When starting your project you can have N number of Streams with its handler, let's say in streams.py module. All of the Streams will run next to each other and because they are in the same project it is really easy to share common code. However, this comes with a downside of scalability as it is not possible to take the advantages of kafka and scale up Streams individually. In next versions the StreamEngine will be able to select which Stream/s should run to mitigate this issue. Typically, your streams.py will look like:

from kstreams import Stream

from .streams_roster import stream_roster, stream_two_roster


my_stream = Stream(
    "local--hello-world",
    func=stream_roster,
    config={
        "group_id": "example-group",
    },
    ...
)

my_second_stream = Stream(
    "local--hello-world-2",
    func=stream_two_roster,
    config={
        "group_id": "example-group-2",
    },
    ...
)

...

and streams_roster.py contains all the coroutines that will be executed when an event arrives

import logging

from kstreams import ConsumerRecord, Send, Stream

logger = logging.getLogger(__name__)


async def stream_roster(cr: ConsumerRecord, send: Send) -> None:
    logger.info(f"showing bytes: {cr.value}")
    value = f"Event confirmed. {cr.value}"

    await send(
        "another-topic-to-wink",
        value=value.encode(),
        key="1",
    )


async def stream_two_roster(cr: ConsumerRecord, send: Send, stream: Stream) -> None:
    ...

It is worth to note three things:

  • We separate the Stream with its coroutine to be able to test the business logic easily
  • If you need to produce events inside a Stream add the send coroutine using dependency-injection
  • We are not using StreamEngine at all to avoid circular import errors

Application

The entrypoint is usually in app.py. The module contains the import of stream_engine, it's hooks and the streams to be added to the engine:

import aiorun
import asyncio
import logging

from kstreams.stream_utils import StreamErrorPolicy

from .resources import stream_engine
from .streams import my_stream, my_second_stream

logger = logging.getLogger(__name__)


# hooks
@stream_engine.after_startup
async def init_events():
    await stream_engine.send("local--hello-world", value="Hi Kstreams!")
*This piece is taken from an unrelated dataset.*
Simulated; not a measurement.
{"formula": "NbI5", "space_group": "P-1", "property": "relaxed structure and ground state", "method": {"name": "MS2", "program": "VASP 6.6.1", "in_general": "The crystal is relaxed with density functional theory in VASP, a plane-wave PAW code, using MS2, a meta-GGA functional, with spin. DFT starts from a learned potential's guess (PET-MAD or PET-OMat) where that lies near the starting structure, and from the starting structure too where the guess goes far. A few collinear magnetic orders are tried wherever a moment survives, and the relaxation keeps the starting symmetry unless such an order lowers it. All this is at 0 K, for perfectly ordered crystals, without zero-point energy, spin–orbit coupling, a Hubbard U or long-range dispersion forces. VASP gives the energies, forces and stresses, and our own optimiser moves the atoms and the cell, with the stress corrected for the finite cutoff. In our tests, runs on one structure settled in states up to 0.17 eV per atom apart, and volumes were up to 8% too small.", "caveats": ["Spin–orbit coupling, which is left out, may narrow this gap. In our tests on 207 iodides, pooled over methods from PBE and r²SCAN to hybrids and G₀W₀, it took 0.2 eV off the gap in the median, and up to 0.5."]}, "values": {"volume_Å3_per_atom": 41.97, "density_g_per_cm3": 4.8, "formation_energy_eV_per_atom": -0.412, "band_gap_eV": 1.04, "least_direct_gap_eV": 1.15, "magnetic_order": "none"}, "structure": {"cell": {"a": 7.302, "b": 7.863, "c": 10.558, "alpha": 109.54, "beta": 91.32, "gamma": 115.88}, "sites": [["Nb", "2i", 0.1042, 0.2209, 0.2231], ["I", "2i", 0.0779, 0.82, 0.567], ["I", "2i", 0.1223, 0.6189, 0.8489], ["I", "2i", 0.2309, 0.1781, 0.9572], ["I", "2i", 0.3071, 0.012, 0.2521], ["I", "2i", 0.4463, 0.5783, 0.3283]], "relaxed_in": "MS2", "starting_structure": "a measured one from the Crystallography Open Database", "before_relaxation": {"space_group": "P-1", "cell": {"a": 6.977, "b": 7.591, "c": 10.322, "alpha": 109.07, "beta": 90.93, "gamma": 116.17}, "sites": [["Nb", "2i", 0.1066, 0.2243, 0.2242], ["I", "2i", 0.0781, 0.8134, 0.5585], ["I", "2i", 0.1271, 0.6116, 0.8508], ["I", "2i", 0.2483, 0.1893, 0.9545], ["I", "2i", 0.3154, 0.0051, 0.2512], ["I", "2i", 0.4618, 0.5921, 0.3364]]}}, "measured": ["Measured at an unlisted temperature: a = 6.977 Å, b = 7.591 Å, c = 10.322 Å, α = 109.07°, β = 90.93° and γ = 116.17° (Zeitschrift für Naturforschung B 35, 12, 1980; COD 7221145). The relaxed volume is 10.6% larger. In the measured cell, the relaxed fractional coordinates put every atom within 0.13 Å of its measured place."], "notes_on_the_results": {"notes": ["Relaxed NbI₅: space group P-1, 12 atoms in the primitive cell, 41.97 Å³ per atom, 4.80 g/cm³", "Neighbours: Nb has 6 I at 2.65 to 2.93 Å [NbI₆ octahedron, uneven bonds, angles 78 to 105°]. I1 has 1 Nb at 2.65 Å. I2 has 1 Nb at 2.70 Å. I3 has 2 Nb at 2.92 and 2.93 Å (102° apart). I4 has 1 Nb at 2.73 Å. I5 has 1 Nb at 2.65 Å.", "The strongest bonds, judged by their lengths, form separate Nb₂I₁₀ groups, and the shortest contact between those is I–I at 4.09 Å.", "Formation energy: −0.412 eV per atom, from bcc Nb (space group Im-3m) and solid I₂ (space group Cmce).", "Magnetism: no moments survive from a start with parallel spins.", "Band gap (MS2): 1.04 eV, indirect, from a point near k = (0.15, −0.14, 0.05) to a point near k = (0.38, 0.13, −0.38). The least direct gap is 1.15 eV, at a point near k = (0.38, 0.06, −0.33). Spin–orbit coupling, which is left out, may narrow this gap. In our tests on 207 iodides, pooled over methods from PBE and r²SCAN to hybrids and G₀W₀, it took 0.2 eV off the gap in the median, and up to 0.5. Here k is in the reciprocal axes of the conventional cell."]}, "run_times": {"this_calculation": ["VASP, MS2 single point (12 atoms, 12 k-points, spin-polarised, light settings): 8.6 min on 4 vCPUs (AMD EPYC).", "The learned potential PET-OMat, finite-difference Hessian to precondition DFT's relaxation, 2 runs (12 atoms): 12 to 13 s each on 4 vCPUs (AMD EPYC).", "VASP, MS2 relaxation, 2 runs (12 atoms): 4.7 min (12 k-points, 5 steps) and 6.3 min (48 k-points, 3 steps) on 16 vCPUs (AMD EPYC).", "VASP, MS2 single point with band energies (12 atoms, 24 k-points, bands at 200 k-points): 13 min on 16 vCPUs (Intel Xeon).", "Together these used 7.1 vCPU-hours."]}}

# add the stream to the stream_engine
stream_engine.add_stream(my_stream, error_policy=StreamErrorPolicy.RESTART)
stream_engine.add_stream(my_second_stream, error_policy=StreamErrorPolicy.STOP_ENGINE)


async def start():
    await stream_engine.start()


async def stop(loop: asyncio.AbstractEventLoop):
    await stream_engine.stop()


def main():
    logging.basicConfig(level=logging.INFO)
    logger.info("Starting application...")
    aiorun.run(start(), stop_on_unhandled_errors=True, shutdown_callback=stop)

To run it we recommend aiorun. It can be also run with asyncio directly but aiorun does all the boilerplate for us.

Tests

In this module you test your application using the TestStreamClient, usually provided as a fixture thanks to pytest. The package pytest-asyncio is also needed to test async code.

# conftest.py
import pytest

from kstreams.test_utils import TestStreamClient

from my_project.resources import stream_engine


@pytest.fixture
def stream_client():
    return TestStreamClient(stream_engine=stream_engine)

then you can test your streams

# test_app.py
import pytest


@pytest.mark.asyncio
async def test_my_stream(stream_client):
    topic = "local--hello-world"  # Use the same topic as the stream
    event = b'{"message": "Hello world!"}'

    async with stream_client:
        metadata = await stream_client.send(topic, value=event, key="1")
        assert metadata.topic == topic